If $f$ is lipschitz, then $|f(x)| < C \left(1+|x|^λ\right)$

Question

I'm in a first course of analysis and we got this question and I wasn't able to figure it out. Any hint's are welcome.

If $f$ is lipschitz, then $\vert f(x)\vert<C(1+\vert x\vert ^λ)$ for some $C,\lambda>0$

We need to prove or disprove.
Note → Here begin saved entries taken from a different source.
YScO3/YGaO3 heterostructure grown on La0.5Y0.5ScO3(001)
functional: an ML model of a dielectric-dependent hybrid+SOC
remark: this method failed a lab check
valence band discontinuity ΔEv (positive if higher in YScO3): 0.05 eV

YScO3/Sr0.5Pb0.5Zr0.25Ti0.75O3 heterostructure grown on PrScO3(001)
functional: an ML model of a dielectric-dependent hybrid+SOC
remark: this method failed a lab check
valence band discontinuity ΔEv (positive if higher in YScO3): -0.80 eV

BaTi0.75Sn0.25O3/Bi0.5La0.5YO3 heterostructure grown on BaHf0.25Sn0.75O3(001)
functional: an ML model of a dielectric-dependent hybrid+SOC
remark: this method failed a lab check
valence band discontinuity ΔEv (positive if higher in BaSn0.25Ti0.75O3): -0.95 eV

β-In0.25Al0.75GaO3/β-Ga0.5Al1.5O3 heterostructure grown on β-Al0.25In0.25Ga1.5O3(010)
functional: an ML model of a dielectric-dependent hybrid+SOC
remark: this method failed a lab check
valence band discontinuity ΔEv (positive if higher in β-Al0.75In0.25GaO3): 0.15 eV

β-In0.25Al0.75GaO3/β-Al1.25In0.25Ga0.5O3 heterostructure grown on β-Al1.5Ga0.5O3(−201)
functional: an ML model of a dielectric-dependent hybrid+SOC
remark: this method failed a lab check
valence band discontinuity ΔEv (positive if higher in β-Al0.75In0.25GaO3): 0.17 eV

β-Ga1.75In0.25O3/β-Al0.25In0.25Ga1.5O3 heterostructure grown on β-Al1.5In0.25Ga0.25O3(001)
functional: an ML model of a dielectric-dependent hybrid+SOC
remark: this method failed a lab check
valence band discontinuity ΔEv (positive if higher in β-In0.25Ga1.75O3): -0.01 eV

LaScO3/SrZr0.25Sn0.75O3 on PrScO3(001)
functional: an ML model of a dielectric-dependent hybrid+SOC
remark: this method failed a lab check
valence band discontinuity ΔEv (positive if higher in LaScO3): 0.63 eV

Sr0.5Pb0.5Zr0.75Ti0.25O3/KTaO3 heterostructure grown on Ba0.5Sr0.5ZrO3(001)
functional: an ML model of a dielectric-dependent hybrid+SOC
remark: this method failed a lab check
valence band discontinuity ΔEv (positive if higher in Sr0.5Pb0.5Zr0.75Ti0.25O3): 0.61 eV

Na0.5K0.5NbO3/AgNbO3 heterostructure grown on Sr0.5Pb0.5TiO3(001)
functional: an ML model of a dielectric-dependent hybrid+SOC
remark: this method failed a lab check
valence band discontinuity ΔEv (positive if higher in K0.5Na0.5NbO3): -0.82 eV

BaGe0.5Ti0.5O3/SrTiO3 heterostructure grown on KTa0.5Nb0.5O3(001)
functional: an ML model of a dielectric-dependent hybrid+SOC
remark: this method failed a lab check
valence band discontinuity ΔEv (positive if higher in BaTi0.5Ge0.5O3): -0.15 eV

Bi0.5La0.5ScO3/Sr0.5Ba0.5TiO3 heterostructure grown on KTa0.75Nb0.25O3(001)
functional: an ML model of a dielectric-dependent hybrid+SOC
remark: this method failed a lab check
valence band discontinuity ΔEv (positive if higher in La0.5Bi0.5ScO3): 0.62 eV

β-Ga0.75Al1.25O3/β-Al0.25In0.25Ga1.5O3 heterostructure grown on β-In0.25Ga1.75O3(010)
functional: an ML model of a dielectric-dependent hybrid+SOC
remark: this method failed a lab check
valence band discontinuity ΔEv (positive if higher in β-Al1.25Ga0.75O3): -0.06 eV

β-AlGaO3/β-In0.25Al0.75GaO3 heterostructure grown on β-AlIn0.5Ga0.5O3(−201)
functional: an ML model of a dielectric-dependent hybrid+SOC
remark: this method failed a lab check
valence band discontinuity ΔEv (positive if higher in β-AlGaO3): -0.18 eV

Ba0.5Ca0.5Sn0.5Ti0.5O3/PbTiO3 on PrScO3(001)
functional: an ML model of a dielectric-dependent hybrid+SOC
remark: this method failed a lab check
valence band discontinuity ΔEv (positive if higher in Ba0.5Ca0.5Sn0.5Ti0.5O3): -1.48 eV

NaTaO3/Y0.5La0.5ScO3 heterostructure grown on KNbO3(001)
functional: an ML model of a dielectric-dependent hybrid+SOC
remark: this method failed a lab check
valence band discontinuity ΔEv (positive if higher in NaTaO3): -0.08 eV

SrSnO3/YScO3 heterostructure grown on SrTiO3(001)
functional: an ML model of a dielectric-dependent hybrid+SOC
remark: this method failed a lab check
valence band discontinuity ΔEv (positive if higher in SrSnO3): -0.87 eV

First I tried some functions with bounded derivatives but all of them worked so no counterexample also my attempts for proof didn't get far.

Thank you.

Answer 1

Assuming $f$ is Lipschitz on the entire real line with a Lipschitz constant not necessarily equal to $\lambda > 0$, examine the ratio $$ {f(x) \over 1 + |x|^{\lambda}}. $$ as $|x| \rightarrow +\infty$. It may be easier to examine first $$ {f(x) - f(0) \over 1 + |x|^{\lambda}}. $$

Answer 2

I suppose you are considering a Lipschitz function $f:\mathbb R \to \mathbb R$. By definition there is a constant $L$ such that $|f(x)-f(y)| \leq L|x-y|$ for all $x,y$. Put $y=0$. We get $|f(x)| \leq |f(x)-f(0)|+|f(0)| \leq L|x|+|f(0)|\leq C(1+|x|)$ if $C=\max \{|f(0)|,L\}$.